Team Lotus boss Tony Fernandes has said that he is 'very, very happy' with the outcome of the first day of legal proceedings in the drawn-out naming row with Proton-owned Group Lotus, even though nothing of note was decided.
The Malaysian insisted that 'the good do always eventually win' after being told that a resolution would be reached before the F1 season gets into full swing, having previously faced the prospect of having to wait almost until its conclusion to get the unwanted distraction out of the way. High Court judge Justice Peter Smith announced on Monday [24 January] that the matter would be brought to a head on 21 March, although he urged both sides to try to and find an amicable solution well before then.
The two sides - who are on course to both field Lotus-Renaults in the 2011 F1 campaign - appeared at the High Court in London as Group Lotus' new CEO Dany Bahar sought a summary judgement against Fernandes' Team Lotus in an effort to prevent the case from going to full trial, but that request was rejected by the judge, who also decreed that allowing the situation - which looks likely to cast an embarrassing shadow over F1 until resolved - to rumble on until November would be pointless and potentially damaging. The subsequently-agreed March date comes between the season-opening Bahrain GP and round two of the season in Australia.
"Very very happy over the judgment today," Fernandes wrote on his Twitter
feed, "And extremely happy that full trial brought forward to 21 March.The good do always eventually win."
The Malaysian, who brought the Lotus name back to F1 in 2010 as one of three expansion teams added to the grid alongside Virgin Racing and HRT, had hoped to run as Lotus Racing for at least five years, the length of the licence granted by Proton-owned Group Lotus. However, after a solid campaign, he was angered by the latter's decision to rescind the licence in order to itself enter the top flight, agreeing a tie-up with the Renault F1 team, which will now run as Lotus Renault from 2011.
Fernandes contends that Group Lotus illegally terminated the branding licence granted to his 1Malaysia Racing Team operation, but faces an additional showdown with the Malaysian manufacturer after snapping up the Team Lotus name - under which the original Lotus team ran - from businessman David Hunt, the younger brother of 1976 world champion James, who acquired the rights to use it before the team's demise in 1994. Proton, meanwhile, argues that the rights were never Hunt's to sell in the first place, despite the Englishman claiming that he had previously offered them to the Malaysians.

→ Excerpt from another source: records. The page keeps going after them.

Simulation summary

compound	space group	case	observed	method	remark	result
Sr-Ag-Cu compound SrAgCu	P-6m2	(11-20)-oriented surface, 13.4 Å thick film	-	LDA	-	D(E) averaged from about 0.2 eV below to about 0.2 eV above E_F 0.377 states/eV per atom
barium silver oxide Ba4Ag2O	P2_1/m	(100)-oriented surface, 14.6 Å thick film	-	r2SCAN	-	D(E) averaged from about 0.2 eV below to about 0.2 eV above E_F 0.701 states/eV per atom
HfGe2BiO8	I-4m2	(100)-oriented surface, 6.8 Å thick film	-	r2SCAN+D3(BJ)	-	D(E) averaged from about 0.2 eV below to about 0.2 eV above E_F 0.192 states/eV per atom
YNiIn2	Cmcm	(001) surface, 7.3 Å film	-	PBEsol	-	D(E) averaged from about 0.2 eV below to about 0.2 eV above E_F 0.883 states/eV per atom
yttrium aluminum silicide YAlSi	P-62m	(10-10)-oriented surface, 12.1 Å thick film	-	LDA	-	D(E) averaged from about 0.2 eV below to about 0.2 eV above E_F 0.643 states/eV per atom
WCoNi2	I4/mmm	(100) surface, 3.5 Å film	-	HSE03	doubtful: the cells may be in different spin or electronic states, so their differences needn't come from the stated change	D(E) averaged from about 0.2 eV below to about 0.2 eV above E_F 0.776 states/eV per atom
Pt-Pd-Au compound PtPd2Au	R-3m	(10-10)-oriented surface, 8.0 Å thick film	-	r2SCAN	-	D(E) averaged from about 0.2 eV below to about 0.2 eV above E_F 1.363 states/eV per atom
beta-iron monoboride	Pnma	-	ordered moment = 1.1 μB (for Fe, 4 K, magnetisation)	PBEsol	-	D(E) averaged from about 0.2 eV below to about 0.2 eV above E_F 0.792 states/eV per atom; near-E_F spin polarization -76.29 %; largest local magnetic moment (spin contribution) 1.177 μB
Pt-Ag-Bi compound PtAgBi2	P-3m1	(10-10)-oriented surface, 3.8 Å thick film	-	HSE06	-	D(E) averaged from about 0.2 eV below to about 0.2 eV above E_F 0.201 states/eV per atom
TiCo3	-	(0001) film, about 8 Å thick, with Mn for the outermost Ti	-	LDA	-	D(E) averaged from about 0.2 eV below to about 0.2 eV above E_F 1.450 states/eV per atom; near-E_F spin polarization -3.62 %; largest local magnetic moment (spin contribution) 1.616 μB
lanthanum iridium platinum silicide LaIrPtSi2	P4/nmm	-	-	WC	-	D(E) averaged from about 0.2 eV below to about 0.2 eV above E_F 0.349 states/eV per atom
V-Ni-Al compound VNi2Al3	P4/mmm	-	-	rMS-RPBEl	-	D(E) averaged from about 0.2 eV below to about 0.2 eV above E_F 0.443 states/eV per atom
Ta2WTiC4	-	(100) film, about 9 Å thick	-	r2SCAN	doubtful	D(E) averaged from about 0.2 eV below to about 0.2 eV above E_F 0.382 states/eV per atom
Ru-Rh-Pt compound RuRh2Pt	I4/mmm	(100)-oriented surface, 3.8 Å thick film	-	PBEsol	-	D(E) averaged from about 0.2 eV below to about 0.2 eV above E_F 1.907 states/eV per atom
Zr-Pd-Cu compound ZrPd2Cu	Pmmn	(100)-oriented surface, 6.8 Å thick film	-	HSE06	-	D(E) averaged from about 0.2 eV below to about 0.2 eV above E_F 0.242 states/eV per atom
NiPt	I41/amd	(001) surface, 5.7 Å film	-	HSE06	-	D(E) averaged from about 0.2 eV below to about 0.2 eV above E_F 0.288 states/eV per atom; near-E_F spin polarization -41.16 %; largest local magnetic moment (spin contribution) 1.357 μB
Sr2Ni2Sn2N	C2/m	(010) surface, 10.4 Å film	-	vdW-DF3-opt1	-	D(E) averaged from about 0.2 eV below to about 0.2 eV above E_F 0.515 states/eV per atom
palladium niobium sulfide PdNb2S6	C2/m	-	-	optB88-vdW	-	D(E) averaged from about 0.2 eV below to about 0.2 eV above E_F 0.165 states/eV per atom
Zr-Rh-Cu-In compound ZrRhCuIn	-	(110) thin film, about 9 Å thick, with gold in place of the outermost copper	-	HSE12+SOC	-	D(E) averaged from about 0.2 eV below to about 0.2 eV above E_F 0.452 states/eV per atom
Fe-Pt-Au compound Fe2PtAu	P4/mmm	(110)-oriented surface, 7.6 Å thick film	-	PBEsol	-	D(E) averaged from about 0.2 eV below to about 0.2 eV above E_F 0.851 states/eV per atom; near-E_F spin polarization -53.38 %; largest local magnetic moment (spin contribution) 3.033 μB
Y-Al compound YAl	Cmcm	(001)-oriented surface, 8.8 Å thick film	-	LDA	-	D(E) averaged from about 0.2 eV below to about 0.2 eV above E_F 0.840 states/eV per atom
V-W-Mo-Ru compound VWMoRu	F-43m	(110)-oriented surface, 4.3 Å thick film	-	PBEsol	-	D(E) averaged from about 0.2 eV below to about 0.2 eV above E_F 0.981 states/eV per atom
Ca-V-Ga compound CaV2Ga4	I4/mmm	-	-	r2SCAN+SOC	-	D(E) averaged from about 0.2 eV below to about 0.2 eV above E_F 0.583 states/eV per atom
Pd4Ag5	I4/mmm	(001) surface, 7.9 Å film	-	HSE06	doubtful	D(E) averaged from about 0.2 eV below to about 0.2 eV above E_F 0.286 states/eV per atom
La-Pt-Zn compound La2Pt6Zn	-	(0001) thin film, film thickness ~12 Å, plane indexed on the ordered lattice	-	mBEEF	-	D(E) averaged from about 0.2 eV below to about 0.2 eV above E_F 0.239 states/eV per atom
Ag-Cu compound Ag3Cu	-	(0001) thin film, about 9 Å thick, with gold in place of the outermost silver	-	TM	-	D(E) averaged from about 0.2 eV below to about 0.2 eV above E_F 0.227 states/eV per atom
titanium gallium oxide Ti3GaO	Cmcm	-	-	SG4	-	D(E) averaged from about 0.2 eV below to about 0.2 eV above E_F 0.678 states/eV per atom
W-Pd compound WPd4	I4/m	(001)-oriented surface, 5.7 Å thick film	-	r2SCAN+SOC	-	D(E) averaged from about 0.2 eV below to about 0.2 eV above E_F 0.874 states/eV per atom
Y5P4Sb	R-3m	(11-20)-oriented surface, 8.0 Å thick film	-	PBEsol	-	D(E) averaged from about 0.2 eV below to about 0.2 eV above E_F 0.236 states/eV per atom
Hf-Nb-Ga compound Hf2NbGa	P4/mmm	(110)-oriented surface, 12.1 Å thick film	-	r2SCAN	-	D(E) averaged from about 0.2 eV below to about 0.2 eV above E_F 1.023 states/eV per atom
Pt-Cu-Al compound PtCuAl4	C2/m	(100)-oriented surface, 6.7 Å thick film	-	HSEsol	-	D(E) averaged from about 0.2 eV below to about 0.2 eV above E_F 0.454 states/eV per atom
V5Si	Cmmm	(010) surface, 6.1 Å film	-	PBEsol	-	D(E) averaged from about 0.2 eV below to about 0.2 eV above E_F 1.629 states/eV per atom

"Today's case is Group [Lotus'] desperate attempt to use their one-way unlawful termination of license agreement of Lotus Racing," Fernandes claimed in a separate post, "Saying One Malaysia can't use Lotus. Part of post-termination clauses. So nothing changes on Team Lotus."
He also accepted that the on-going row was not exactly clear for many fans, with both sides having sought legal proceedings for different reasons.
"Many confused about case today," he continued, "It's not about Team Lotus name, who owns it, which is in November. We brought that case to prove once and for all."